Microwave flash sintering of metal powders: From experimental evidence to multiphysics simulation

TL;DR

This paper introduces a microwave flash sintering method for metals, demonstrating rapid densification of Ti-6Al-4V powder through experimental and multiphysics simulation, revealing resonance effects as key to the process.

Contribution

It presents the first microwave flash sintering technique for metals and develops a multiphysics model explaining the resonance-driven thermal runaway.

Findings

Rapid (60 s) sintering of Ti-6Al-4V achieved experimentally.

Simulation accurately predicts microwave distribution and densification.

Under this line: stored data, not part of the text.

Simulation summary

When Ti incorporated on the Zr sublattice in zirconium ruthenium iodide ZrRuI6 (space group P31m, No. 157) (1 in 6) is calculated with HSE06+D3(BJ), the ΔE_sub is 1.1 eV.

When a neutral missing S atom (next to 2 Cu) in barium copper hafnium sulfide Ba2Cu2HfS5 (space group C2/m, No. 12) (30-atom cell, from the pure elements) is calculated with r²SCAN, the ΔE_f is 3.8 eV.

When the intermetallic AuBi(110) surface (space group Fm-3m, No. 225) (18.6 Å film) is calculated with WC, the average DOS within approximately ±0.2 eV of the Fermi level is 0.502 states/eV per atom.

When a 2D sheet of Sn2PtS5Se (space group Cm, No. 8) (2 layers) is calculated with MS-B86bl (remark: doubtful), the EA is 4.5 eV.

When the (100) surface of WMo10 (space group C2/m) (14.3 Å film) is calculated with r²SCAN, the electron work function is 4.3 eV.

When Sc incorporated on the Ti sublattice in intermetallic TiVAl2 (space group P4/mmm, No. 123) (1 in 9) is calculated with GGA-PBEsol, the ΔE_sub is 0.3 eV.

When intermetallic Pd6CuIn (space group P4/mmm, No. 123) is calculated with GGA-PBEsol, the average DOS within approximately ±0.4 eV of the Fermi level is 0.873 states/eV per atom.

When the molybdenum nickel silicide MoNi2Si2 (space group P4/mbm, No. 127) is calculated with HSE, the average DOS within approximately ±0.4 eV of the Fermi level is 0.114 states/eV per atom.

We ran HISS on the (10-10) surface of manganese cobalt germanide MnCoGe (space group P63/mmc, No. 194) (10.4 Å film) and found that its theoretical band gap is 0.0 eV.

When AgAuIn2Te8 (space group P-1) is calculated with r²SCAN, the bulk modulus B_0 is 30 GPa.

We ran HSE on a neutral Mo-on-S antisite (site 5 of 8) in TaWMo2S8 (space group Pm) (24-atom cell) and found that its average DOS within approximately ±0.4 eV of the Fermi level is 0.149 states/eV per atom.

When the yttrium vanadium oxide Y2V2O7 (space group Fd-3m, No. 227) is calculated with PBEsol+DMFT, the largest persistent d-electron local moment in the paramagnet is 0.988 Bohr magnetons and the largest equal-time local magnetic moment of any d shell is 1.523 Bohr magnetons.

We ran HSE12+SOC on the SrInClBr2(010) surface (space group P21/m, No. 11) (9.4 Å film) and found that its ionization potential (IP) is 6.4 eV.

When the Cr2AlB2 MAB phase(100) surface (5.8 Å film) is calculated with GGA-PBEsol, the average nearest-neighbor distance ⟨d_NN⟩ is 2.000 Å, the z_max − z_min of the slab's atomic positions is 4.364 Å and the minimum nearest-neighbour distance is 1.729 Å.

When the (0001) surface of strontium rhodium nitride Sr3RhN3 (space group P63/m, No. 176) (5.3 Å film) is calculated with GGA-PBEsol, the γ_surf is 0.7 J/m².

We ran HSE06+D3(BJ) on a 2D sheet of ordered SnSe1.5Te0.5 (space group Pmn21, No. 31) (2 layers) and found that its energy of cleavage is 0.6 J/m².

We ran r²SCAN+rVV10 on the intermetallic HfPdZn2(110) surface (space group F-43m, No. 216) (8.9 Å film) and found that its average DOS within approximately ±0.2 eV of the Fermi level is 0.604 states/eV per atom.

We ran OFR2 on neutral La on the Ca site (next to 12 Ca) in intermetallic Ca3La2 (space group R-3m, No. 166) (35-atom cell) and found that its average DOS within approximately ±0.4 eV of the Fermi level is 1.428 states/eV per atom.

We ran MACE-MPA-0 (machine-learned potential) on a neutral B interstitial in intermetallic RhPd7 (space group Fm-3m, No. 225) (32-atom cell, Rh-rich) and found that its ΔE_f is -1.0 eV.

We ran MACE-MPA-0 (machine-learned potential) on Ti2Mo6Al (space group C2/m) and found that its lowest Γ-point phonon frequency excluding acoustic modes (imaginary reported as negative) is 145.4 cm⁻¹.

We ran GGA-PBEsol on N incorporated on the O sublattice (site 1 of 3) in C-type ytterbium pyrosilicate (14.3% N) and found that its average DOS within approximately ±0.4 eV of the Fermi level is 2.830 states/eV per atom.

We ran GGA-PBEsol on the (10-10) surface of Sr3PtGa3Ge2 (space group P-62m) (12.4 Å film) and found that its γ_surf is 0.8 J/m².

We ran rev-vdW-DF2 on a neutral missing Sb atom in SbSe (space group C2/m, No. 12) (36-atom cell) and found that its average DOS within approximately ±0.4 eV of the Fermi level is 0.244 states/eV per atom.

We ran r²SCAN on the (100) surface of mercury phosphide HgP2 (space group Pna21, No. 33) (4.9 Å film) and found that its EA is 3.6 eV.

{"formula": "monoclinic GeSi2C2Sn", "sg": "Cm, monoclinic", "case": "uniaxial strain ∥ [010]: +0.5%", "xc": "r²SCAN", "cell volume per atom [Å³/atom]": 15.2}
{"formula": "orthorhombic MoW", "sg": "Cmme, orthorhombic", "case": "at 6 GPa", "xc": "GGA-PBEsol", "cell volume per atom [Å³/atom]": 15.3}
{"formula": "monoclinic Sn3CrCsO8", "sg": "Cm, monoclinic", "xc": "PBE+U", "cell volume per atom [Å³/atom]": 14.1}
{"formula": "tetragonal CuCoFe2", "sg": "I4/mmm, tetragonal", "xc": "PET-OMat-S (machine-learned potential)", "cell volume per atom [Å³/atom]": 11.5}
{"formula": "KBiAlTaO6", "sg": "P4mm", "xc": "MACE-MPA-0 (machine-learned potential)", "cell volume per atom [Å³/atom]": 12.3}
{"formula": "AuBiTe2", "sg": "P3m1", "xc": "GGA-PBEsol", "cell volume per atom [Å³/atom]": 35.5}
{"formula": "Sc3BSn", "sg": "Pm-3m", "case": "+2% uniaxial strain along [111]", "xc": "DFT-LDA", "cell volume per atom [Å³/atom]": 19.1, "observed": "unstrained Sc3BSn (Pm-3m): volume = 19.10 Å³/atom (diffraction)"}
{"formula": "cubic Ga4Mn", "sg": "Im-3m, cubic", "xc": "r²SCAN", "cell volume per atom [Å³/atom]": 17.3}
{"formula": "cubic AlGa3N4", "sg": "P-43m, cubic", "xc": "PET-OMat-S (machine-learned potential)", "cell volume per atom [Å³/atom]": 11.5}
{"formula": "monoclinic W2GaCuO8", "sg": "P2, monoclinic", "xc": "PBE+U", "cell volume per atom [Å³/atom]": 11.3}
{"formula": "CaCdO2", "sg": "P4/mmm", "xc": "PW91", "cell volume per atom [Å³/atom]": 15.0}
{"formula": "cubic VMnLa2O6", "sg": "Fm-3m, cubic", "xc": "PET-OMat-S (machine-learned potential)", "remark": "not the ground state", "cell volume per atom [Å³/atom]": 12.5}
{"formula": "ZrTiPb2", "sg": "Pmma", "case": "+3% uniaxial strain along [100]", "xc": "DFT-LDA", "cell volume per atom [Å³/atom]": 21.5}
{"formula": "trigonal Cd3MgO4", "sg": "P3m1, trigonal", "case": "uniaxial strain ∥ [0001]: +0.5%", "xc": "GGA-PBE", "cell volume per atom [Å³/atom]": 15.9}
{"formula": "L12 Zn3Ti", "sg": "Pm-3m, cubic", "case": "uniaxial strain ∥ [110]: +1%", "xc": "GGA-PBEsol", "cell volume per atom [Å³/atom]": 14.3, "observed": "unstrained Zn3Ti (Pm-3m): volume = 15.20 Å³/atom (diffraction)"}
{"formula": "AuCo4In3", "sg": "P-6m2", "case": "at 5 GPa", "xc": "GGA-PBEsol", "cell volume per atom [Å³/atom]": 15.5}
{"formula": "hexagonal ZnLiC12", "sg": "P6/mmm, hexagonal", "xc": "GGA-PBE", "cell volume per atom [Å³/atom]": 13.5}
{"formula": "FeGa2Te4", "sg": "P-42m", "xc": "MACE-MPA-0 (machine-learned potential)", "cell volume per atom [Å³/atom]": 31.2}
{"formula": "CsCl-type RhIn", "sg": "Pm-3m", "xc": "revPBE", "cell volume per atom [Å³/atom]": 17.3, "observed": "volume = 16.32 Å³/atom (diffraction)"}
{"formula": "tetragonal HgCdK2Cl6", "sg": "P4/mmm, tetragonal", "case": "at 1.5 GPa", "xc": "GGA-PBE", "cell volume per atom [Å³/atom]": 27.9}
{"formula": "beta-Si3N4", "sg": "P63/m", "case": "+0.8% biaxial strain in the (0001) plane", "xc": "GFN1-xTB (tight binding)", "cell volume per atom [Å³/atom]": 11.5, "observed": "unstrained Si3N4 (P63/m): volume = 10.39 Å³/atom (150 K, diffraction)"}
{"formula": "Ge8S3Se2Te3", "sg": "C2/m", "case": "at 4.5 GPa", "xc": "GGA-PBE", "cell volume per atom [Å³/atom]": 21.6}
{"formula": "orthorhombic TiGe2O6", "sg": "C222, orthorhombic", "case": "at 5 GPa", "xc": "GGA-PBEsol", "cell volume per atom [Å³/atom]": 16.7}
{"formula": "tetragonal Cu2Rb2SeTe", "sg": "P4mm, tetragonal", "xc": "r²SCAN", "cell volume per atom [Å³/atom]": 27.2}
{"formula": "L10 FeNi", "xc": "GGA-PBEsol", "cell volume per atom [Å³/atom]": 10.8, "observed": "volume = 11.49 Å³/atom (diffraction)"}
{"formula": "orthorhombic Ti3SrBa2O9", "sg": "Amm2, orthorhombic", "case": "-1.2% (001) biaxial strain", "xc": "GGA-PBEsol", "cell volume per atom [Å³/atom]": 12.2}
{"formula": "monoclinic Sn2Ge3", "sg": "Cm, monoclinic", "case": "+2.25% (001) biaxial strain", "xc": "r²SCAN", "cell volume per atom [Å³/atom]": 28.3}
{"formula": "tetragonal CuNaCl2", "sg": "P4/mmm, tetragonal", "xc": "PET-OMat-S (machine-learned potential)", "cell volume per atom [Å³/atom]": 19.3}
{"formula": "monoclinic SnGeSb4Se8", "sg": "Cm, monoclinic", "case": "+3% (010) biaxial strain", "xc": "r²SCAN", "cell volume per atom [Å³/atom]": 31.1}
{"formula": "orthorhombic Hg3Cd3Mg2Se8", "sg": "P222, orthorhombic", "xc": "r²SCAN", "cell volume per atom [Å³/atom]": 28.5}
{"formula": "orthorhombic MnPO4", "sg": "Cmcm, orthorhombic", "case": "+2% (001) biaxial strain", "xc": "GGA-PBE", "cell volume per atom [Å³/atom]": 11.5}
{"formula": "Ag3In4", "sg": "I4/mmm", "xc": "PET-OMat-S (machine-learned potential)", "cell volume per atom [Å³/atom]": 22.0}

Microwave sintering significantly accelerates metal powder sintering kinetics.

Abstract

Flash sintering phenomena are predominantly associated with ceramics due to thermal runaway of their electric conductivity noticeably represented in materials such as zirconia or silicon carbide. Because of their high electric conductivity, flash sintering of metals is nearly inexistent. In this work, an original metal powder flash sintering method based on a microwave approach is presented. Within the developed approach, an unusually fast (60 s) thermal and sintering runaway of Ti-6Al-4V powder is experimentally revealed under microwave illumination. This phenomenon is simulated based on an electromagnetic-thermal-mechanical (EMTM) model. The developed multiphysics model reveals that the metal powder specimen's runaway does not result from its intrinsic material properties, but results from the resonance phenomenon thermally activated by the surrounding tooling material. The EMTM simulation predicts with a very good accuracy the microwave repartition and the resulting densification and powder specimen's shape distortions observed experimentally. The comparison of the microwave and conventional sintering kinetics indicates an important acceleration of the sintering behavior under microwave heating. The developed sintering approach has a potential of the implementation for time-effective mass production of small metal parts.